Ariel Raviv, M.Sc. Thesis Seminar
Wednesday, 14.12.2011, 12:30
The task of automatically determining the correct sense of a polysemous word has remained a challenge to this day. It is crucial in many Natural Language Processing (NLP) applications such as speech recognition, information retrieval, machine translation and computational advertising. In our research, we introduce Concept-Based Disambiguation (CBD), a novel framework that utilizes recent semantic analysis techniques to represent both the context of the word and its senses in a high-dimensional space of natural concepts. The concepts are retrieved from a vast encyclopedic resource, thus enriching the disambiguation process with large amount of domain-specific knowledge.
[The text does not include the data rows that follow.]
the silver cadmium gallium selenide AgCd2GaSe4 (I-4) was studied in HLE17, where its theoretical band gap equals 1.19 eV. Experiment gives AgCd2GaSe4 (Pmn21) a band gap of 1.7 eV (293 K, optical absorption edge). Within DFT-HSE06, MgCd4S3Te2 (I-4m2) is found to have a theoretical smallest direct gap of 1.792 eV. GeSb2S2Te2 (R3m) was studied in optB88-vdW, where its elastic constant C44 equals 23.54 GPa and its Poisson's ratio (Hill average) equals 0.250. SrHfSe3 (P-1) was studied in DFT-PBEsol, where its elastic Debye temperature equals 185.2 K. Within DFT-HSE06, K4SiGeP4 (I222) is found to have a density of 2.263 g/cm³, a mean distance to the nearest neighbour of 2.710 Å, a lattice constant a of 6.230 Å, a lattice constant b of 6.904 Å, a lattice constant c of 13.00 Å and a mean distance from the P site to its 2 nearest neighbours of 2.310 Å. the titanium tungsten nitride Ti3WN2 (Imma) was studied in DFT-HSE06, where its formation energy equals -1.09 eV per atom. PbBiO2F (P21/m) ([001] axis strained uniaxially by +0.75%) was studied in DFT-PBEsol, where its volume equals 18.1 Å³ per atom. Within DFT-HSE06, WMoVC3 (P-6) is found to have a volume of 9.8 Å³ per atom.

the InAl₂Sb₃(100) surface in C2 (20.0 Å thick film) was studied in HSE06, where its mean nearest-neighbour distance equals 2.688 angstrom, its height difference between the highest and lowest nuclei in the film equals 18.28 angstrom and its closest atom–atom distance equals 2.632 angstrom.
Within r²SCAN, the Ti₂Nb₂C₃N(112̄0) surface in R3̄m (7.7 Å thick film) is found to have a mean nearest-neighbour distance of 2.085 angstrom, a height difference between the highest and lowest nuclei in the film of 6.355 angstrom and a closest atom–atom distance of 1.998 angstrom.
Within HSE06+D3, a sheet of NiO2 in R-3m (4 layers) is found to have a mean nearest-neighbour distance of 1.846 angstrom, a vertical height h between the lowest and highest atoms of 15.67 angstrom and a mean spacing of neighbouring layers of 4.600 angstrom.
Within r²SCAN, the Zr₄Ag(110) surface in I4/m (15.1 Å thick film) is found to have a mean nearest-neighbour distance of 2.963 angstrom, a height difference between the highest and lowest nuclei in the film of 13.49 angstrom and a closest atom–atom distance of 2.844 angstrom.
Within r²SCAN, the (10-10) surface of LaPdPb in P-62m (20.1 Å film) is found to have a mean nearest-neighbour distance of 2.979 angstrom, a height difference between the highest and lowest nuclei in the film of 18.71 angstrom and a closest atom–atom distance of 2.878 angstrom.
Within HSE06, the ordered Mg₀.₂Cd₀.₈S(100) surface in I4̄m2 (4.1 Å thick film) is found to have a mean nearest-neighbour distance of 2.431 angstrom, a height difference between the highest and lowest nuclei in the film of 2.459 angstrom and a closest atom–atom distance of 2.364 angstrom.
Within r²SCAN, the RbVO₃(010) surface in Pbcm (11.3 Å thick film) is found to have a mean nearest-neighbour distance of 1.933 angstrom, a height difference between the highest and lowest nuclei in the film of 10.58 angstrom and a closest atom–atom distance of 1.632 angstrom.
The (001) surface of SnZnO2 in P-1 (22.2 Å film) was studied in PBEsol, where its mean nearest-neighbour distance equals 1.996 angstrom, its height difference between the highest and lowest nuclei in the film equals 21.58 angstrom and its closest atom–atom distance equals 1.909 angstrom.
Within r²SCAN, the Pd₅AgZn₄(110) surface in P4/mmm (8.2 Å thick film) is found to have a mean nearest-neighbour distance of 2.595 angstrom, a height difference between the highest and lowest nuclei in the film of 6.293 angstrom and a closest atom–atom distance of 2.509 angstrom.
the TaRu₅Si₄(110) surface in P4/mmm (8.2 Å thick film) was studied in r²SCAN, where its mean nearest-neighbour distance equals 2.493 angstrom, its height difference between the highest and lowest nuclei in the film equals 6.691 angstrom and its closest atom–atom distance equals 2.408 angstrom.
Within r²SCAN, the Pb₃Sn₂Se₂Te₃(110) surface in C2/m (8.3 Å thick film) is found to have a mean nearest-neighbour distance of 2.862 angstrom, a height difference between the highest and lowest nuclei in the film of 7.226 angstrom and a closest atom–atom distance of 2.789 angstrom.
the HfWO₄(110) surface in I4₁md (9.6 Å thick film) was studied in r²SCAN, where its mean nearest-neighbour distance equals 1.931 angstrom, its height difference between the highest and lowest nuclei in the film equals 9.518 angstrom and its closest atom–atom distance equals 1.816 angstrom.
the WIrO₄(010) surface in Cmmm (6.7 Å thick film) was studied in r²SCAN, where its mean nearest-neighbour distance equals 1.965 angstrom, its height difference between the highest and lowest nuclei in the film equals 5.955 angstrom and its closest atom–atom distance equals 1.932 angstrom.
the TaWN(100) surface in P4/nmm (4.6 Å thick film) was studied in r²SCAN, where its mean nearest-neighbour distance equals 2.045 angstrom, its height difference between the highest and lowest nuclei in the film equals 3.085 angstrom and its closest atom–atom distance equals 1.981 angstrom.
Within PBEsol, the (010) surface of Pb4SSeTe2 in Cm (6.6 Å film) is found to have a mean nearest-neighbour distance of 2.807 angstrom, a height difference between the highest and lowest nuclei in the film of 4.558 angstrom and a closest atom–atom distance of 2.518 angstrom.
The (11-20) surface of Y4PtZn2Al in R-3m (12.4 Å film) was studied in r²SCAN, where its mean nearest-neighbour distance equals 2.959 angstrom, its height difference between the highest and lowest nuclei in the film equals 10.24 angstrom and its closest atom–atom distance equals 2.779 angstrom.
Within HSE06, the Zn₂TaN₃(100) surface in Cmc2₁ (14.6 Å thick film) is found to have a mean nearest-neighbour distance of 1.941 angstrom, a height difference between the highest and lowest nuclei in the film of 12.92 angstrom and a closest atom–atom distance of 1.877 angstrom.
Within r²SCAN, the (100) surface of BaPtIn3 in I4mm (9.5 Å film) is found to have a mean nearest-neighbour distance of 2.855 angstrom, a height difference between the highest and lowest nuclei in the film of 7.604 angstrom and a closest atom–atom distance of 2.680 angstrom.
the Zr₂Ge(100) surface in P4/nmm (9.8 Å thick film) was studied in r²SCAN, where its mean nearest-neighbour distance equals 2.803 angstrom, its height difference between the highest and lowest nuclei in the film equals 8.367 angstrom and its closest atom–atom distance equals 2.725 angstrom.
Within r²SCAN, the LaRh₆In₅(010) surface in Cmmm (13.6 Å thick film) is found to have a mean nearest-neighbour distance of 2.760 angstrom, a height difference between the highest and lowest nuclei in the film of 11.86 angstrom and a closest atom–atom distance of 2.721 angstrom.
the Nb₂GaN(112̄0) surface in P6₃/mmc (7.8 Å thick film) was studied in PBEsol, where its mean nearest-neighbour distance equals 2.245 angstrom, its height difference between the highest and lowest nuclei in the film equals 6.452 angstrom and its closest atom–atom distance equals 1.989 angstrom.
Within r²SCAN, the (10-10) surface of Y3Ag3Si2Ge in P-62m (6.0 Å film) is found to have a mean nearest-neighbour distance of 2.728 angstrom, a height difference between the highest and lowest nuclei in the film of 4.888 angstrom and a closest atom–atom distance of 2.638 angstrom.
Within r²SCAN, the Mo₃Co₃Al₂(101̄0) surface in R32 (4.0 Å thick film) is found to have a mean nearest-neighbour distance of 2.357 angstrom, a height difference between the highest and lowest nuclei in the film of 2.566 angstrom and a closest atom–atom distance of 2.238 angstrom.
Within HSE06, the ordered Sc₀.₅In₀.₂₅Al₀.₂₅N(110) surface in P4/mmm (4.4 Å thick film) is found to have a mean nearest-neighbour distance of 2.075 angstrom, a height difference between the highest and lowest nuclei in the film of 2.330 angstrom and a closest atom–atom distance of 1.934 angstrom.
Within PBEsol, a (001) film of AuCuIn (about 14 Å thick (on the ordered crystal's own axes), with Pd for the outermost In) is found to have a mean nearest-neighbour distance of 2.634 angstrom, a vertical height h between the lowest and highest atoms of 10.12 angstrom and a nearest-neighbour separation between a substitutional atom and the host film of 2.584 angstrom.
The (001) surface of Mg5Pt6In in Immm (12.5 Å film) was studied in r²SCAN, where its mean nearest-neighbour distance equals 2.707 angstrom, its height difference between the highest and lowest nuclei in the film equals 11.00 angstrom and its closest atom–atom distance equals 2.619 angstrom.
Within r²SCAN, the CdSnAsSb(112̄0) surface in R3m (6.7 Å thick film) is found to have a mean nearest-neighbour distance of 2.640 angstrom, a height difference between the highest and lowest nuclei in the film of 4.971 angstrom and a closest atom–atom distance of 2.518 angstrom.
the Ni₂ZrGe₂(100) surface in P4/nmm (5.7 Å thick film) was studied in r²SCAN, where its mean nearest-neighbour distance equals 2.411 angstrom, its height difference between the highest and lowest nuclei in the film equals 4.696 angstrom and its closest atom–atom distance equals 2.258 angstrom.
the Al₃AsSb₂(101̄0) surface in P6₃mc (7.3 Å thick film) was studied in HSE06, where its mean nearest-neighbour distance equals 2.532 angstrom, its height difference between the highest and lowest nuclei in the film equals 5.587 angstrom and its closest atom–atom distance equals 2.363 angstrom.
A (100) film of SnTe5 (about 11 Å thick, with S for the outermost Te) was studied in PBEsol, where its mean nearest-neighbour distance equals 2.709 angstrom, its vertical height h between the lowest and highest atoms equals 7.714 angstrom and its nearest-neighbour separation between a substitutional atom and the host film equals 2.547 angstrom.
the ordered Sr₀.₅Ca₀.₅O(110) surface in P4/mmm (12.4 Å thick film) was studied in HSE06, where its mean nearest-neighbour distance equals 2.428 angstrom, its height difference between the highest and lowest nuclei in the film equals 10.12 angstrom and its closest atom–atom distance equals 2.316 angstrom.
Within r²SCAN, the Mg₆AuGa(100) surface in I4/mmm (7.4 Å thick film) is found to have a mean nearest-neighbour distance of 2.885 angstrom, a height difference between the highest and lowest nuclei in the film of 5.512 angstrom and a closest atom–atom distance of 2.770 angstrom.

In such concept-based spaces, more comprehensive measures can be applied in order to pick the right sense. Additionally, we introduce a novel representation scheme, denoted Anchored Representation, that builds a more specific representation for a text that is associated with an anchoring word. We evaluated our framework using two recent text representation schemes, Explicit Semantic Analysis (ESA) and Compact Hierarchical Explicit Semantic Analysis (CHESA) and their two anchored counterparts, and showed that the anchored representation is more suitable to the task of Word sense Disambiguation (WSD). Finally we evaluate our system in coarse-grained settings and show that it outperforms state-of-the-art learning-based methods that exploit large annotated corpora and that it is comparable to recent state-of-the-art unsupervised methods that make use of vast knowledge bases.